Actually, I am much more familiar with [row][column] notation from school, but the entire row-major/column-major thing broke my brain and since OpenGL shaders expect a matrix as a contiguous array of memory (with translation element at index 12,13 & 14), I just decided to roll with it. But you are right, I should change the notation back ASAP.

PS. maybe some other libs can give you additional inspiration, like this one https://github.com/gingerBill/gb/blob/master/gb_math.h

Thanks
Logged
qMopey
Level 6
*


View Profile WWW
« Reply #3 on: November 21, 2016, 10:53:32 PM »

Quick note: all GPUs expect row major format *in memory*. Column/row major notation is just notation. In memory you should always have row major (i.e. one row in memory followed by another, and another, creating a contiguous array of 3 contiguous arrays).

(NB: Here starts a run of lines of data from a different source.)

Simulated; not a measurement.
{"series": "Ru clusters on bare Si₀.₅Ge₀.₅(100), with buckled dimers (p(2×2))", "what_changes": "the number of atoms", "about": "These values are gathered from the members' own records, and the series may have further members that aren't given here. A pair of members is compared in the methods that have both. The methods disagree on it if two put it in opposite orders, each by more than any stated margin, and it's otherwise too close to tell if one is within that margin. Signs are counted likewise. A percentage is null where the mean size is within the margin. Agreement between methods doesn't show that they're right.", "quantities": [{"quantity": "energy per atom over the bulk metal, in eV", "methods_and_checks": ["Slab DFT in our DFT code, on the lowest flat and heaped clusters that a search with learned potentials and DFT found. Each semilocal method relaxed those, and any hybrid's or VASP's values are single points. A positive binding is a gain. A cluster is heaped if an atom sits on top of others, or stands over 1.2 Å above one and clearly further from the slab, so an upright one counts. Any other is called flat, and can be tilted, puckered or even three-dimensional. Either may be a saddle. This method missed our own marks against measurements. In r²SCAN+rVV10, dimers' binding on metals had a median error of 47% (0.09 eV; always guessing the measured median gives 34%), too strong in 6 of 14, with the right sign in 10 of 11 changes over 0.1 eV. Lone atoms' binding, nearly all on metals, had a median error of 26% (0.53 eV; always guessing the measured median gives 15%), too strong in 21 of 26, with the right sign in 48 of 62 changes over 0.1 eV. Whether the flat cluster of six is the lower gave the observed wetting in 50 of 59 pairs, and wrongly said 'wets' in 9 and 'does not wet' in 0, while guessing that metals alone are wetted gets 50. No nitride, silica or passivated face was among these."], "members": [{"member": "2 atoms", "note": "The surface reacts, and a lower structure may well have been missed.", "r²SCAN+rVV10": 1.11, "PBEsol": 1.02, "rev-vdW-DF2": 1.07}, {"member": "3 atoms", "note": "The surface reacts, and a lower structure may well have been missed.", "r²SCAN+rVV10": 0.54, "PBEsol": 0.39, "rev-vdW-DF2": 0.55}], "agreement": {"margin": 0.04, "all methods": {"on_each_member's_sign": {"agree": 2, "disagree": 0}, "on_each_pair's_order": {"agree": 1, "disagree": 0}}, "PBEsol against r²SCAN+rVV10": {"on_each_member's_sign": {"agree": 2, "disagree": 0}, "on_each_pair's_order": {"agree": 1, "disagree": 0}, "mean_difference": -0.12, "mean_absolute_difference_as_percent_of_the_mean_size": 14.5, "mean_absolute_difference_in_changes_between_members_as_percent_of_their_mean_size": 10.5}, "rev-vdW-DF2 against r²SCAN+rVV10": {"on_each_member's_sign": {"agree": 2, "disagree": 0}, "on_each_pair's_order": {"agree": 1, "disagree": 0}, "mean_difference": -0.015, "mean_absolute_difference_as_percent_of_the_mean_size": 3.0, "mean_absolute_difference_in_changes_between_members_as_percent_of_their_mean_size": 8.8}}}]}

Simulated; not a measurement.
{"formula": "W3MoTe2Se6", "space_group": "P-6m2", "property": "band gap", "method": {"name": "HSE06, without phonons or spin–orbit coupling, but for the values that name the coupling", "program": "dft", "known_error": "In our tests on 150 semiconductors to which it gave 1 to 4 eV, HSE06 missed the measured gap by 0.3 eV on average, and was up to about 1 eV too narrow in ionic ones."}, "notes": ["HSE06's band edges were sought on its k-mesh, at points where the ground state's bands lie at or near their edges, and where its own levels pointed to a narrower gap. So a place that symmetry doesn't fix is usually taken from those bands, and is only rough.", "The change that spin–orbit coupling makes to the gap is from HSE06 made self-consistent with it.", "Coordinates of k are in the reciprocal axes of the conventional cell."], "caution": "The crystal's structure or ground state is in some doubt; see the notes after the results.", "values": {"band_gap_eV": 1.12, "gap_type": "indirect", "valence_top_at": "M", "conduction_bottom_at": "near k = (0.19, 0.19, 0)", "least_direct_gap_eV": 1.34, "least_direct_gap_at": "K", "band_gap_with_spin_orbit_eV": 1.1, "least_direct_gap_with_spin_orbit_eV": 1.15}, "structure": {"cell": {"a": 3.354, "c": 26.874}, "sites": [["W", "1a", 0, 0, 0], ["W", "2h", "1/3", "2/3", 0.2429], ["Mo", "1b", 0, 0, 0.5], ["Te", "2h", "1/3", "2/3", 0.4305], ["Se", "2g", 0, 0, 0.1816], ["Se", "2g", 0, 0, 0.3042], ["Se", "2h", "1/3", "2/3", 0.0613]], "relaxed_in": "r²SCAN+rVV10", "starting_structure": "a calculated one from the Alexandria database"}, "ground_state": {"method": "r²SCAN+rVV10", "program": "dft", "energy_above_hull_meV_per_atom": 26, "band_gap_eV": 0.83, "band_gap_with_spin_orbit_eV": 0.8, "magnetic_order": "none"}, "notes_on_the_results": {"notes": ["The remaining notes are on the crystal's structure and ground state.", "Learned potentials relaxed some other structures of this formula and put them higher, and DFT didn't calculate them, so one may still be lower."]}, "run_times": {"this_property": ["HSE06 single point with band energies, 2 runs (12 atoms): 22 s (25 k-points, bands at 3 k-points) and 73 s (64 k-points, bands at 7 k-points) on 16 vCPUs (AMD EPYC).", "HSE06 single point (12 atoms, 64 k-points): 54 s on 16 vCPUs (AMD EPYC).", "HSE06+SOC single point with band energies (12 atoms, 25 k-points, bands at 3 k-points): 1.8 min on 32 vCPUs (AMD EPYC).", "Together these used 98 vCPU-minutes."]}}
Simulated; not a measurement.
{"formula": "Rb3OsO5", "space_group": "Cmcm", "property": "Mössbauer parameters", "of": {"nucleus": "189Os"}, "method": {"name": "r²SCAN", "program": "dft", "known_error": "In our tests its isomer shifts missed 5 measured ones by 0.18 mm/s on average, of a range of 5.3."}, "notes": ["The parameters are for atoms at rest. They are calculated with harder PAW data than usual. Velocities are for the γ ray of 36.2 keV. The coupling is eQVzz, for the ground level's tabulated quadrupole moment Q of +860 mb (Stone, IAEA, INDC(NDS)-0833, 2021).", "The hyperfine field rests on the calculated magnetic order, leaves out its orbital and dipolar parts, which can be as large, and isn't given as a value. It has hardly been tested at this nucleus, and may be several times off.", "The isomer shift is against a source of ¹⁸⁹Ir, from the density at the nucleus by a straight line that is fitted to the measured shifts of 5 sites. So few sites, none of them in an alloy, make the known error itself unsure, and three of them are complex ions, which we calculated in salts of our own choice. We haven't compared this nucleus's calculated couplings with measured ones.", "Spin–orbit coupling is left out, which can move the gradients at and beside Os. In our tests it moved some heavy elements' by next to nothing, and Bi's in Bi₂Se₃ by over half.", "The gradients are those of the magnetic state, whose order, uneven filling of the orbitals or slight distortion can give a site a gradient or an asymmetry that the structure's symmetry forbids.", "The gradient at Os depends on how its open d shell is filled, which spin–orbit coupling, left out here, can change. In our tests on four salts of Fe with nearly degenerate d orbitals, the splittings were mostly 1.6 to 3 times too large.", "The remaining notes are on the crystal's structure and ground state.", "The magnetic orders were compared without spin–orbit coupling, which is strong on Os, and can change which is lowest.", "r²SCAN can choose the wrong magnetic order, or give one to a crystal that really has none."], "caution": "The crystal's structure or ground state is in some doubt; see the notes after the results.", "structure": {"cell": {"a": 9.358, "b": 8.415, "c": 8.68}, "sites": [["Rb", "4c", 0, 0.198, 0.25], ["Rb", "8e", 0.2703, 0, 0], ["Os", "4c", 0, 0.742, 0.25], ["O", "4c", 0, 0.5262, 0.25], ["O", "8f", 0, 0.1617, 0.5679], ["O", "8g", 0.2004, 0.7388, 0.25]], "relaxed_in": "r²SCAN", "starting_structure": "a guess, made by putting other elements into another crystal's structure, and relaxing or resizing it with learned potentials"}, "values": {"sites": {"Os": {"isomer_shift_mm_per_s": -2.25, "contact_hyperfine_field_T": null}}}, "ground_state": {"method": "r²SCAN", "program": "dft", "energy_above_hull_meV_per_atom": 0, "magnetic_order": "antiferromagnetic"}, "notes_on_the_results": {"notes": ["At Os the calculation gives a contact hyperfine field of size 32.1 T.", "By Löwdin's projections, Os's d orbitals hold 5.55 electrons, and dxy + dx²−y² − (dxz + dyz)/2 − dz² is −0.19, with z along the axis of Vzz. These counts move charge from anions to cations, so they compare only between sites with like neighbours, and to about 0.03 electron. A positive imbalance makes Vzz more positive, but uneven p orbitals, which aren't counted, often outweigh it.", "The remaining notes are on the crystal's structure and ground state.", "The ground state's band edges weren't searched for again with spin–orbit coupling, so its gap with that may be too wide.", "Without a U, the gap in r²SCAN of a compound with moments on an open d shell can be several times too narrow."]}, "run_times": {"this_property": ["r²SCAN single point with electric field gradients (36 atoms, 128 k-points, spin-polarised, 800 eV cutoff): 76 s on 16 vCPUs (AMD EPYC).", "r²SCAN single point (36 atoms, 128 k-points, spin-polarised): 86 s on 16 vCPUs (Intel Xeon).", "Together these used 43 vCPU-minutes."]}}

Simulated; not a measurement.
{"formula": "CaAu2BiSb", "space_group": "P2_1/m", "property": "Mössbauer parameters", "of": {"nucleus": "121Sb"}, "method": {"name": "r²SCAN+rVV10", "program": "dft", "known_error": "In our tests its isomer shifts missed 16 measured ones by 0.5 mm/s on average, and its quadrupole couplings missed 83 measured ones of various elements, three of them Sb's, by 10% in the median."}, "notes": ["The parameters are for atoms at rest. Velocities are for the γ ray of 37.13 keV. The coupling is eQVzz, for the ground level's tabulated quadrupole moment Q of −543 mb (Stone, IAEA, INDC(NDS)-0833, 2021).", "The isomer shift is against InSb, from the density at the nucleus by a straight line that is fitted to the measured shifts of 16 sites. In our tests that line put InSb itself at +0.47 mm/s, and not at zero. How well it ranks similar crystals hasn't been tested.", "Spin–orbit coupling is left out, which can move the gradients at and beside Au, Bi and Sb. In our tests it moved some heavy elements' by next to nothing, and Bi's in Bi₂Se₃ by over half."], "caution": "The crystal's structure or ground state is in some doubt; see the notes after the results.", "structure": {"cell": {"a": 4.807, "b": 4.627, "c": 11.576, "beta": 89.08}, "sites": [["Ca", "2e", 0.2522, 0.25, 0.2806], ["Au", "2e", 0.0497, 0.25, 0.8333], ["Au", "2e", 0.8373, 0.25, 0.475], ["Bi", "2e", 0.7111, 0.25, 1.0271], ["Sb", "2e", 0.3188, 0.25, 0.632]], "relaxed_in": "r²SCAN+rVV10", "starting_structure": "a calculated one from the Open Quantum Materials Database"}, "values": {"sites": {"Sb": {"isomer_shift_mm_per_s": 0.6, "quadrupole_coupling_mm_per_s": 2.58, "Vzz_1e21_V_per_m2": -5.88, "asymmetry": 0.74, "Vzz_axis": "at 51° to its shortest bond (to Au)"}}}, "ground_state": {"method": "r²SCAN+rVV10", "program": "dft", "energy_above_hull_meV_per_atom": 73, "magnetic_order": "none"}, "notes_on_the_results": {"notes": ["By Löwdin's projections, Sb's valence shell holds 1.69 s and 3.90 p electrons, of which the p orbital along the axis of Vzz holds 1.35 electrons, and the two across it 1.27 each on average. These counts move charge from anions to cations, so they compare only between sites with like neighbours, and to about 0.03 electron. In our tests an imbalance of under 0.2 electron followed the gradient poorly. In a few test crystals an s electron was worth about −19 mm/s of shift, and a p electron +1.", "The remaining notes are on the crystal's structure and ground state.", "The crystal's relaxation moved far from the starting structure."]}, "run_times": {"this_property": ["r²SCAN+rVV10 single point with electric field gradients, 2 runs (10 atoms): 32 s (720 k-points) and 80 s (1,440 k-points) on 16 vCPUs (Intel Xeon).", "r²SCAN+rVV10 single point (10 atoms, 336 k-points): 24 s on 16 vCPUs (Intel Xeon).", "Together these used 36 vCPU-minutes."]}}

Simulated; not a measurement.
{"formula": "LiTlPb2Br6", "space_group": "R3", "property": "electric field gradients and quadrupole couplings", "method": {"name": "r²SCAN+rVV10", "program": "dft", "known_error": "In our tests on 74 crystals, 83 quadrupole couplings of various elements lay typically 10% from the measured ones, and within 25% four times in five, though small ones can be far off."}, "notes": ["The gradients are for atoms at rest. Vzz is the tensor's principal value of largest size. A coupling is the size of eQVzz/h, for the isotope's tabulated quadrupole moment Q (Stone, IAEA, INDC(NDS)-0833, 2021). A site's number counts its element's sites in the structure's order.", "Spin–orbit coupling is left out, which can move the gradients at and beside Tl and Pb. In our tests it moved some heavy elements' by next to nothing, and Bi's in Bi₂Se₃ by over half.", "We haven't compared a gradient at Tl, Pb1 and Pb2 with measurement, so the known error doesn't cover it.", "The remaining notes are on the crystal's structure and ground state.", "Without spin–orbit coupling, the gap in r²SCAN+rVV10 of a halide of Tl or Pb is typically about 10% too narrow.", "With spin–orbit coupling a gap in r²SCAN+rVV10 is usually too narrow, so it needn't be nearer the real one than the gap without."], "caution": "Some of these results are doubtful; see the notes after them.", "structure": {"cell": {"a": 7.527, "c": 20.525}, "sites": [["Li", "3a", 0, 0, 0], ["Tl", "3a", 0, 0, 0.4845], ["Pb", "3a", 0, 0, 0.1924], ["Pb", "3a", 0, 0, 0.678], ["Br", "9b", 0.0268, 0.3501, 0.5944], ["Br", "9b", 0.064, 0.7004, 0.7534]], "relaxed_in": "r²SCAN+rVV10", "starting_structure": "a calculated one from the Alexandria database"}, "values": {"sites": {"Li": {"Vzz_1e21_V_per_m2": 0.0}, "Tl": {"Vzz_1e21_V_per_m2": 4.34, "asymmetry": 0.0}, "Pb1": {"Vzz_1e21_V_per_m2": 0.77, "asymmetry": 0.0}, "Pb2": {"Vzz_1e21_V_per_m2": 2.61, "asymmetry": 0.0}, "Br1": {"Vzz_1e21_V_per_m2": -11.7, "asymmetry": 0.99, "isotope": "79Br", "quadrupole_coupling_size_MHz": 87.5, "highest_NQR_line_MHz": 50.4}, "Br2": {"Vzz_1e21_V_per_m2": 15.7, "asymmetry": 0.32, "Vzz_axis": "at 86° to its shortest bond (to Li)", "isotope": "79Br", "quadrupole_coupling_size_MHz": 117, "highest_NQR_line_MHz": 59.5}}}, "ground_state": {"method": "r²SCAN+rVV10", "program": "dft", "energy_above_hull_meV_per_atom": 73, "magnetic_order": "none"}, "notes_on_the_results": {"notes": ["By Löwdin's projections, Br1's p orbital along the axis of Vzz holds 1.89 electrons, and the two across it 1.78 each on average; Br2's p orbital along the axis of Vzz holds 1.69 electrons, and the two across it 1.87 each on average. These counts move charge from anions to cations, so they compare only between sites with like neighbours, and to about 0.03 electron. In our tests an imbalance of under 0.2 electron followed the gradient poorly.", "At Li, Vzz is under 0.005 in size, and is counted as zero.", "Where the asymmetry is near 1, Vzz's sign and axis say little."]}, "run_times": {"this_property": ["r²SCAN+rVV10 single point with electric field gradients (10 atoms, 5×5×5 k-mesh): 51 s on 4 vCPUs (Intel Xeon).", "r²SCAN+rVV10 single point (10 atoms, 5×5×5 k-mesh): 54 s on 4 vCPUs (Intel Xeon).", "Together these used 7.0 vCPU-minutes."]}}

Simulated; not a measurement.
{"formula": "Ca2InAlSe5", "space_group": "Cmc2_1", "property": "Bader charges", "method": {"name": "r²SCAN+rVV10, with Bader's analysis of the density", "program": "our DFT code", "known_error": "In our tests on over 100 crystals, our DFT code's and VASP's mean charges of an element differed by 0.01 e in the median, and by about 0.3 e at most, in perchlorates, where our DFT code's match a calculation with all the electrons."}, "notes": ["Sites are numbered by element in the order of the structure's list, and are given only where an element's atoms differ by 0.05 e or more.", "A Bader charge is not an oxidation state: in a salt it's usually smaller, and in an alloy it also counts how the atoms share the space.", "Our own script averages the atoms' charges, and gives any maximum of the density on a bond between two like atoms of a non-metal or metalloid to those atoms.", "The remaining notes are on the crystal's structure and ground state.", "The gap in r²SCAN+rVV10 is typically 20 to 30% too narrow, by our tests."], "structure": {"cell": {"a": 3.936, "b": 17.817, "c": 12.493}, "sites": [["Ca", "4a", 0, 0.1085, 0], ["Ca", "4a", 0, 0.1259, 0.3525], ["In", "4a", 0, 0.2141, 0.6382], ["Al", "4a", 0, 0.4402, 0.2378], ["Se", "4a", 0, 0.0447, 0.628], ["Se", "4a", 0, 0.2821, 0.9887], ["Se", "4a", 0, 0.3114, 0.2929], ["Se", "4a", 0, 0.3608, 0.6705], ["Se", "4a", 0, 0.5026, 0.4018]], "relaxed_in": "r²SCAN+rVV10", "starting_structure": "a calculated one from the Alexandria database"}, "values": {"mean_charges_e": {"Ca": 1.53, "In": 1.24, "Al": 2.23, "Se": -1.31}, "charges_of_unlike_sites_e": {"Se1": -1.44, "Se2": -1.11, "Se3": -1.23, "Se4": -1.25, "Se5": -1.5}, "mean_basin_volumes_Å3": {"Ca": 14.4, "In": 16.7, "Al": 5.9, "Se": 33.5}}, "ground_state": {"method": "r²SCAN+rVV10", "program": "our DFT code", "energy_above_hull_meV_per_atom": 36, "magnetic_order": "none"}, "run_times": {"this_property": ["Our DFT code, r²SCAN+rVV10 single point with Bader charges (18 atoms, 120 k-points): 20 s on 16 vCPUs (AMD EPYC)."]}}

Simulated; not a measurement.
{"formula": "Sn3(PO4)F3", "space_group": "R3", "property": "effective masses", "method": {"name": "r²SCAN without spin–orbit coupling or phonons, as the bare bands' conductivity masses, averaged over each edge's carriers at 300 K", "program": "The DFT code and BoltzTraP2 26.3.1", "known_error": "We have no test on bands as narrow as its holes', whose masses depend strongly on the functional, and whose real carriers often hop as small polarons, while in our tests the electrons' masses of 12 semiconductors were 8% off HSE06's."}, "notes": ["A carrier's mass is the harmonic mean over directions.", "The distance to the next band is the least at one k-point, among the states within 0.1 eV of the edge.", "Coordinates of k are in the reciprocal axes of the conventional cell.", "The remaining notes are on the crystal's structure and ground state.", "The gap in r²SCAN is typically 20 to 30% too narrow, by our tests."], "caution": "Some of these results are doubtful; see the notes after them.", "structure": {"cell": {"a": 11.956, "c": 4.64}, "sites": [["Sn", "9b", 0.0962, 0.5487, 0], ["P", "3a", 0, 0, 0.8362], ["O", "3a", 0, 0, 0.5008], ["O", "9b", 0.0554, 0.1405, 0.9357], ["F", "9b", 0.1316, 0.3967, 0.0546]], "relaxed_in": "r²SCAN", "starting_structure": "a calculated one from the Open Quantum Materials Database"}, "values": {"electron_mass_mₑ": 1.4, "electron_masses_by_direction_mₑ": {"in the ab plane": 1.2, "along c": 1.7}, "electron_density_of_states_mass_mₑ": 4.5, "effective_density_of_conduction_states_at_300_K_per_cm3": 2.4e+20, "conduction_bottom_at": "zone-boundary point k = (0.5, 0.5, 0)", "distance_to_the_next_conduction_band_eV": 0.07, "hole_mass_mₑ": 3.8, "hole_masses_by_direction_mₑ": {"in the ab plane": 3.3, "along c": 5.2}, "hole_density_of_states_mass_mₑ": 7.1, "effective_density_of_valence_states_at_300_K_per_cm3": 4.8e+20, "valence_top_at": "near k = (0, 0.06, 0.11)", "distance_to_the_next_valence_band_eV": 0.0}, "ground_state": {"method": "r²SCAN", "program": "dft", "energy_above_hull_meV_per_atom": 0, "magnetic_order": "none"}, "notes_on_the_results": {"notes": ["HSE06 puts the valence top at zone-boundary point k = (0, 1, 0.5), so the holes' masses may differ from these.", "The remaining notes are on the crystal's structure and ground state.", "The crystal's relaxation began in space group P1 with 11 atoms in the primitive cell, and ended within 0.03 Å of the higher symmetry of space group R3."]}, "run_times": {"this_property": ["r²SCAN single point with band energies, 5 runs (11 atoms, 54 k-points): from 11 s (bands at 164 k-points) to 14 s (bands at 320 k-points) on 16 vCPUs (AMD EPYC), summing to 63 s.", "r²SCAN single point with band energies (11 atoms, 54 k-points, bands at 1 k-point): 10 s on 4 vCPUs (AMD EPYC).", "BoltzTraP2, band interpolation and Boltzmann transport (11 atoms, 4 bands, 697 irreducible k-points): 19 s on 4 vCPUs (AMD EPYC).", "Together these used 19 vCPU-minutes."]}}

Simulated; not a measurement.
{"formula": "Ba2CaMnV2F14", "space_group": "C2/c", "property": "band gap", "method": {"name": "HSE06, without phonons or spin–orbit coupling", "program": "dft", "known_error": "In our tests on 44 magnetic insulators of 3d metals, HSE06 missed the measured gap, mostly an edge of absorption, by 0.7 eV on average, and was usually too wide."}, "notes": ["Whether the gap is direct is judged in the zone of the magnetic cell, which is twice as large as the crystal's primitive cell and folds its bands.", "Excitations within a partly filled d shell can absorb light far below this gap.", "The remaining notes are on the crystal's structure and ground state.", "r²SCAN+U can choose the wrong magnetic order, or give one to a crystal that really has none."], "structure": {"cell": {"a": 13.743, "b": 5.392, "c": 15.009, "beta": 91.88}, "sites": [["Ba", "8f", 0.1908, 0.4579, 0.1221], ["Ca", "4e", 0, 0.9458, 0.25], ["Mn", "4a", 0, 0, 0], ["V", "8f", 0.1207, 0.4983, 0.876], ["F", "8f", 0.009, 0.4003, 0.6562], ["F", "8f", 0.0567, 0.0968, 0.1235], ["F", "8f", 0.0867, 0.3182, 0.4855], ["F", "8f", 0.1253, 0.2223, 0.2981], ["F", "8f", 0.1292, 0.2045, 0.9522], ["F", "8f", 0.1611, 0.2806, 0.7754], ["F", "8f", 0.2476, 0.0528, 0.5881]], "relaxed_in": "r²SCAN+U (U = 1.7 eV on Mn and 1 eV on V)", "starting_structure": "a calculated one from the Materials Project"}, "values": {"band_gap_eV": 3.6, "gap_type": "direct", "least_direct_gap_eV": 3.6, "sizes_of_the_largest_moments_within_atomic_spheres_μB": {"Mn": 4.21, "V": 1.51}}, "ground_state": {"method": "r²SCAN+U", "program": "dft", "energy_above_hull_meV_per_atom": 0, "band_gap_eV": 1.86, "magnetic_order": "antiferromagnetic"}, "run_times": {"this_property": ["HSE06 single point with band energies (80 atoms, 6 k-points, bands at 2 k-points, spin-polarised): 2.7 min on 32 vCPUs (AMD EPYC)."]}}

This is true for OpenGL and DirectX alike.

Order of operation is a notation, so operator overloading or what have you can be reversed depending on the API. However, the memory is always the same despite the API (unless the API is dumb and transposes the memory, forcing the user to transpose matrices upon upload to GPU -- neither DX/GL are dumb enough to do this).

For these reasons we often see Matrix3 defined as:

Code:
struct mat3
{
    vec3 x;
    vec3 y;
    vec3 z;
};

struct mat4
{
    vec4 x;
    vec4 y;
    vec4 z;
    vec4 w;
};

If we peer into Bullet's math we see exactly this. It also plays nicely with SIMD instructions. Conveniently each matrix can overload the [] operator to select a vector, and each vector can overload the [] operator to select a component. This allows for a consistent index notation with normal double arrays. Also we setup mat4 to contain w component, which appropriately stands for witchcraft.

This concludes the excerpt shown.